Until this season, all of Tom Brady's accolades came with the New England Patriots, his legacy intertwined with that of Pats head coach Bill Belichick.
That list of accolades is extensive.
Prior to joining the Tampa Bay Buccaneers, Brady racked up 219 regular-season wins as a starter. He and Belichick won a record 17 AFC East titles – the most division titles in league history – and rattled off 11 straight from 2009 to '19.
Their numbers in the postseason are just as impressive. A total of 30 playoff wins, most in league history. The most Super Bowl MVP awards (four) for Brady. And of course, a record six Super Bowl victories as a coach-quarterback duo.
The ties with Belichick run deep, and the debate when the duo dominated the NFL for just shy of two decades revolved around who deserved more credit.

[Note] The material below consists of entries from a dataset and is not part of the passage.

Computed values

LDA (VWN) predicts that Al₂SeSCl₂ [No. 6] (+2.4% uniaxial strain along [010]) has a theoretical band gap of 3.19 eV.

r2SCAN gives PtFr₂F₆ [No. 225] (remark: doubtful) a hole effective mass m_h* harmonically averaged over directions of 5.790 m₀.

PBEsol predicts that AgPt₆Fe [No. 139] has a theoretical band gap of 0.00 eV.

Stillinger-Weber (force field) gives ordered ZnS₀.₅Se₀.₂₅Te₀.₂₅ [No. 156] an atomic volume of 23.0 Å3/atom.

PBEsol gives Ni₆FeHf [No. 123] (-1% uniaxial strain along [001]) a ⟨ε_⊥⟩ of 0.383 %.

r2SCAN gives In6P4AsSb [P3m1] (-1% biaxial strain in the (0001) plane) an atomic volume of 27.3 Å3/atom.

PBEsol+DMFT gives Ni₂AgIO₆ [No. 146] (-2% biaxial strain in the (0001) plane) (remark: not the ground state) a largest persistent d-electron local moment in the paramagnet of 1.905 Bohr magnetons and a highest instantaneous on-site magnetic moment of the d electrons of 1.935 Bohr magnetons.

GFN1-xTB (tight binding) gives NbS [No. 109] (remark: doubtful: it relaxed to a cell whose proportions differ from the given one's by over 8%) a C44 of 28.60 GPa.

HSE06 predicts that B2 AlPd [No. 221] (-1% uniaxial strain along [111]) has an atomic volume of 14.2 Å3/atom.

HISS+SOC predicts that Ir₇Cu [No. 225] (-3% biaxial strain in the (001) plane) (remark: doubtful: the average over energy may be far from the value at the Fermi level itself, and can even change the other way) has an electronic DOS in a window of about ±0.2 eV centered on the Fermi energy of 0.631 states/eV per atom.

r2SCAN predicts that TaW6Ti [P4/mmm] has a theoretical band gap of 0.00 eV.

LDA predicts that Zn2PtO4 [Imma] (Imma order with 46% unlike pairs) (remark: doubtful: the gap is so narrow that the bands may be crossed or inverted) has a theoretical band gap of 0.09 eV.

LDA gives TlNaCsPO₄ [No. 82] a m_e* of 1.97 m₀.

r2SCAN+D3(BJ) predicts that C₂H₅N₇O₄ [No. 14] has a maximum distance from N to its first-shell neighbors of 1.398 angstrom.

PBEsol predicts that LaRuMnSi2 [F222] has an atomic volume of 17.0 Å3/atom.

PBEsol predicts that Fe3Sn [P63/mmc] (+0.5% biaxial strain in the (10-10) plane) has an atomic volume of 13.3 Å3/atom. Measurements on unstrained Fe3Sn (P63/mmc) find a volume of 13.98 Å³/atom (diffraction).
Compound  Space group  System  Method  Computed E_g [eV]
InPS3Se  P1  [001] axis strained uniaxially by +3%  revTPSS  2.32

That discussion was, by and large, a futile one, as there was very little to point to where Brady and Belichick didn't coexist in New England.
Drafted in 2000, Brady didn't start his rookie season, as the Patriots went 5-11 with Drew Bledsoe playing quarterback.
When Bledsoe got injured in Week 1 of the 2001 season, Brady took the reins and didn't look back for 18 full seasons. (His 2008 season was lost to injury in Week 1.)
The Pats went 11-5 without Brady that season, missing the playoffs, and that planted the seed of the notion that Belichick could win without Brady.
But Brady was back by the next season, and he and Belichick resumed their winning ways — racking up the aforementioned accolades — until they parted last season.
As Brady took the previously 7-9 Buccaneers to their first Super Bowl appearance since 2003, the Patriots struggled to, coincidentally, a 7-9 record in their first season of the post-Brady era.
The separation of Brady and Belichick has resumed the question of credit for the Patriots dynasty.
On Wednesday's episode of "Speak For Yourself," Emmanuel Acho called a Brady win in the Super Bowl a "terrible look" for Belichick.
"We don't have to wonder what would've happened if Tom Brady's without Belichick because we're seeing it in front of our very eyes. Tom Brady, without Bill Belichick, is back in the Super Bowl. Tom Brady, without Bill Belichick, may win a Super Bowl. ... Terrible, terrible, terrible look for Bill Belichick that Tom Brady's having this much success without him."
Nick Wright agreed when asked on "First Things First" if Belichick's legacy could take a hit from Brady's success outside of New England.
"Fair or not, you know the stories that would be written in 10 or 15 years if Bill Belichick never makes another Super Bowl, if he never makes another deep playoff run. ... If that is what happens, then ... they still might call him the GOAT, but it will be easier to catch [Belichick], and the résumé won't be as impenetrable because of what Brady has done outside of the cocoon of New England."
Belichick's not alone in his camp, however. Marcellus Wiley saw the situation in a different light.
"You're on this seesaw, where it has to have an adverse effect based on what you do. I'm not on that seesaw because I have seen this situation play out before, where it didn't hurt someone's legacy because of a departure and success in that departure."
There will be no shortage of eyeballs on the Super Bowl, but it might be fair to say that a certain set will belong to a man in the Boston area who has additional interest.